#### What the task asks
Use the text on Washington DC's open data catalog to answer these, one line each.
(a) In which two formats is geographic data presented, apart from the GeoRSS feeds for live data?
(b) Who formulated the cake test?
(c) Which license does the text say Washington DC can apply to its data sets to remove the unintended drawbacks?

Document excerpt Start Marker

A better approach to municipal open data

Every municipality that is releasing open data is doing the right thing, but some are doing a better job of it than others. Municipalities are new to open data, so these teething pains should be no surprise. The wider open data community is obliged to point out where municipalities are falling down but we are also obliged to point out who is opening their data more effectively.

Washington DC

Washington DC is a nice little place on the Potomac River that might be best known for its museums and sports teams. Or perhaps it is best known for being a sister city to Sunderland, England[1]? Washington DC should be best known for the Washington DC open data catalog which is comprehensive in scope and impressive in technical merit.

Washington DC open data highlights

The Washington DC open data catalog is impressive for the diversity of its data sets. Included are auditors' reports, artistic fellowship grants and FOIA requests as well as geo data like sidewalks, no-fly zones, fire stations and hazardous waste locations.

As impressive as the list of data sets is, and it is an impressive list, the presentation of their data in suitable formats is even better. Geographic data is presented in shape file as well as kml format, and GeoRSS feeds are available for live data. The use of appropriate and open data formats makes the DC data catalog available to the widest possible audience. They even include a feed for additions and updates to the catalog. This critically important feature to increase use of their data sets should seem obvious enough but is missing from many municipal open data sets.

The license for the Washington DC open data catalog is pretty good, but still falls down as a home-grown license with unintended drawbacks. The bulk of the license disclaims liability and warns that DC could change the service in the future. The hidden trap is that the data sets carry a notification requirement.

Washington DC open data fails the cake test


This notification requirement, that the user must notify the District of Columbia by email seems both reasonable and benign. As a term and condition, notification is certainly not onerous for most users and it serves as a great reminder to thank DC for their open data catalog. The trap here is in the unintended consequences and the edge cases. A notification requirement fails the cake test.

Formulated by Iván Sánchez Ortega, the cake test asks, could I make a gift of this data, in the form of a cake for the data publisher, and serve it at a surprise party? And in this case we could not, for if we have to notify the District that we are using the data to create a beautiful map cake, then surely it will spoil the surprise. After all, it's just a cake.

Arguments of Oh, that's silly and surely the District of Columbia wouldn't mind if you violated their license just this once are missing two points. Firstly, that the notification requirement discourages wider, approved use of the data. And secondly, that the notification requirement also has negative, unintended consequences in serious situations as demonstrated in the desert island test and the dissident test in the Debian Free Software guidelines

Minor changes for a major improvement

Washington DC can remove the unintended drawbacks of their open data catalog license by applying the Public Domain Dedication and License to their data sets. This will bring the DC data into the light, where they pass The Cake Test, The Dissident Test and the Desert Island Test as well. Additional benefits to Washington DC are that they no longer have to maintain their own in house data license, they no longer have to worry about enforcing their data under their license and they increase adoption of their data in the long tail.

Document excerpt End Marker
Data section Start Marker

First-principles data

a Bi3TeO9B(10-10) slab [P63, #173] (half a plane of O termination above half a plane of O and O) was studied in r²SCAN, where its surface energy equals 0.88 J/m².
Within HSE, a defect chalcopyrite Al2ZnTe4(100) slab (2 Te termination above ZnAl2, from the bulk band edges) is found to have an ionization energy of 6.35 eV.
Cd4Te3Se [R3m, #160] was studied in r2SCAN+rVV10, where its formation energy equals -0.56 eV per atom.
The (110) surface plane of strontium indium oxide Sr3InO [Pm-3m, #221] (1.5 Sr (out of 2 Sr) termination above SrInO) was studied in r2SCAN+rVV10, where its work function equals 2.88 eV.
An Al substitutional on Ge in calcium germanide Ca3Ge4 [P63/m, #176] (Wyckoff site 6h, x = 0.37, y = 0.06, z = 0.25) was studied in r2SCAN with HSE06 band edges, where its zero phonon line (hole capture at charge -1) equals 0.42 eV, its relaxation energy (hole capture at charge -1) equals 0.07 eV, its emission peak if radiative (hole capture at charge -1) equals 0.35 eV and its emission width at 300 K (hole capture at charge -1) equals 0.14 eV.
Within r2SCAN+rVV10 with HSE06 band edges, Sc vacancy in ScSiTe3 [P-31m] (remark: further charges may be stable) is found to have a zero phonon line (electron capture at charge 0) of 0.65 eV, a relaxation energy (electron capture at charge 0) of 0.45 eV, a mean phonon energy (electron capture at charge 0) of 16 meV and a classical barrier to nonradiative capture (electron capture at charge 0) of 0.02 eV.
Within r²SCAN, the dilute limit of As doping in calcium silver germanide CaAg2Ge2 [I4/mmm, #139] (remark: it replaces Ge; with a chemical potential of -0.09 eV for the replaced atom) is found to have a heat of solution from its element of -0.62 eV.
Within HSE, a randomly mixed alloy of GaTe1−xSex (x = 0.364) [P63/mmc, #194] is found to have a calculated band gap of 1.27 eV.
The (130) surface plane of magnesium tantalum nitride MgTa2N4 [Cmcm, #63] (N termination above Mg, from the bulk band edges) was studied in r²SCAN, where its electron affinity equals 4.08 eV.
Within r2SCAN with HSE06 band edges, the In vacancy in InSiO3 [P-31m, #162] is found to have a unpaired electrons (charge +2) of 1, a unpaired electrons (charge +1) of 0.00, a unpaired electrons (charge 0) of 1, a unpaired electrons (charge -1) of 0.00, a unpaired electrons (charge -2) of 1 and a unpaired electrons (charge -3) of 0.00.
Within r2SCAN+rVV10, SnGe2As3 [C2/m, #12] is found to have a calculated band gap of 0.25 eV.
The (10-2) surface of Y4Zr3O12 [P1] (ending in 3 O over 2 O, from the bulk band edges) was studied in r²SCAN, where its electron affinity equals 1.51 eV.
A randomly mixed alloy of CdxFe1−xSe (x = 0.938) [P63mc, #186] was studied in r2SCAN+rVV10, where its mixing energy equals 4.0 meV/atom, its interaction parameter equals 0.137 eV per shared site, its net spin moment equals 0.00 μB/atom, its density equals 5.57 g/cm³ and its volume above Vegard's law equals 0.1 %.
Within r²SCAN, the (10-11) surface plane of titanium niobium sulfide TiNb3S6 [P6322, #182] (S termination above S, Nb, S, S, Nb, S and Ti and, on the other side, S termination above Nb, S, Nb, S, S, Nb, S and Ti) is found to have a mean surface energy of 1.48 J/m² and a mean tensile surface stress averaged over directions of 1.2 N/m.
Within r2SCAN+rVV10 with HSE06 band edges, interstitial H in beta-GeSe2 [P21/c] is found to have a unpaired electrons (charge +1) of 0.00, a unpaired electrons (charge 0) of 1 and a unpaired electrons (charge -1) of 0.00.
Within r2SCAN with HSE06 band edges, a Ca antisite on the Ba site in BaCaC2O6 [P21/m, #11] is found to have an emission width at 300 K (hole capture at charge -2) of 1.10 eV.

Data section End Marker
Data section Start Marker

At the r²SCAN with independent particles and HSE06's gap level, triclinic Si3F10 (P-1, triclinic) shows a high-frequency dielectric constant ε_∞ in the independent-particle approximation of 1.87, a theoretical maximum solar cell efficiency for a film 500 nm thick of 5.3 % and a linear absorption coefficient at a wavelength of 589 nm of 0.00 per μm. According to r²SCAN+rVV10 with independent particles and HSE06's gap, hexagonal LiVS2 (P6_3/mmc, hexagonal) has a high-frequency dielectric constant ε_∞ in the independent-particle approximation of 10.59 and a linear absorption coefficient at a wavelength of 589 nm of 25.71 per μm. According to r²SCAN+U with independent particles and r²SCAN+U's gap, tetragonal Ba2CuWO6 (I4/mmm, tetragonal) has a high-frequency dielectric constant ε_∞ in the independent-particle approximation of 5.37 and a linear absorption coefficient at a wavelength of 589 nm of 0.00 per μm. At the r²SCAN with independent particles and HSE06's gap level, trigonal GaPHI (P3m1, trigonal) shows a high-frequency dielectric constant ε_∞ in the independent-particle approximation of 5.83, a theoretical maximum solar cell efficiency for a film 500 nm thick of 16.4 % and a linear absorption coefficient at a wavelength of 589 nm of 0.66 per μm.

Data section End Marker
Data section Start Marker

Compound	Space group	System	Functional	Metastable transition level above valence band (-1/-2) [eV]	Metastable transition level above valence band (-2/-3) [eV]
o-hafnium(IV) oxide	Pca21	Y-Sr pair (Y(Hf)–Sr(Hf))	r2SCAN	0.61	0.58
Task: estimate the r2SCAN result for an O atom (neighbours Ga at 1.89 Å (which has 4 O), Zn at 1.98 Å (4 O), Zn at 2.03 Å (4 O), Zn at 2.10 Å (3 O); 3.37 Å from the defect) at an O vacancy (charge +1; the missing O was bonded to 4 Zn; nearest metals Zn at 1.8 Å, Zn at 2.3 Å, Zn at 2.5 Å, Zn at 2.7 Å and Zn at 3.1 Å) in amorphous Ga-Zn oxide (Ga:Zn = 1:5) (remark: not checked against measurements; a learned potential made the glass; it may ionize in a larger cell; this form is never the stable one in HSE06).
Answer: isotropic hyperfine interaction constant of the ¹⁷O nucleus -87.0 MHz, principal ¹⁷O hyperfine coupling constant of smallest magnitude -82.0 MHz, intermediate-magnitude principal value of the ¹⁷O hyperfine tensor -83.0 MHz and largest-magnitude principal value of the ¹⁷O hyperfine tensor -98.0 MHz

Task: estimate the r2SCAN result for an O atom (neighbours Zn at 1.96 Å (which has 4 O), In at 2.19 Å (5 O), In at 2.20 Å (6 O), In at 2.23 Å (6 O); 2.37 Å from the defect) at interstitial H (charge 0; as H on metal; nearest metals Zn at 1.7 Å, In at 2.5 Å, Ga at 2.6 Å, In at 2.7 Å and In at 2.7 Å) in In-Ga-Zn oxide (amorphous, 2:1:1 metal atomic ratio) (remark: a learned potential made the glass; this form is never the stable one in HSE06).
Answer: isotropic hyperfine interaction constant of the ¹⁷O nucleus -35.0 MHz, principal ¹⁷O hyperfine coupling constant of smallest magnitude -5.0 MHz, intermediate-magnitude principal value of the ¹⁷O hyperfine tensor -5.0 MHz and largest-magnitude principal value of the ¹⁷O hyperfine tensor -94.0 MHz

Data section End Marker

#### Response box
(a) Shape file and kml
(b) Iván Sánchez Ortega
(c) The Public Domain Dedication and License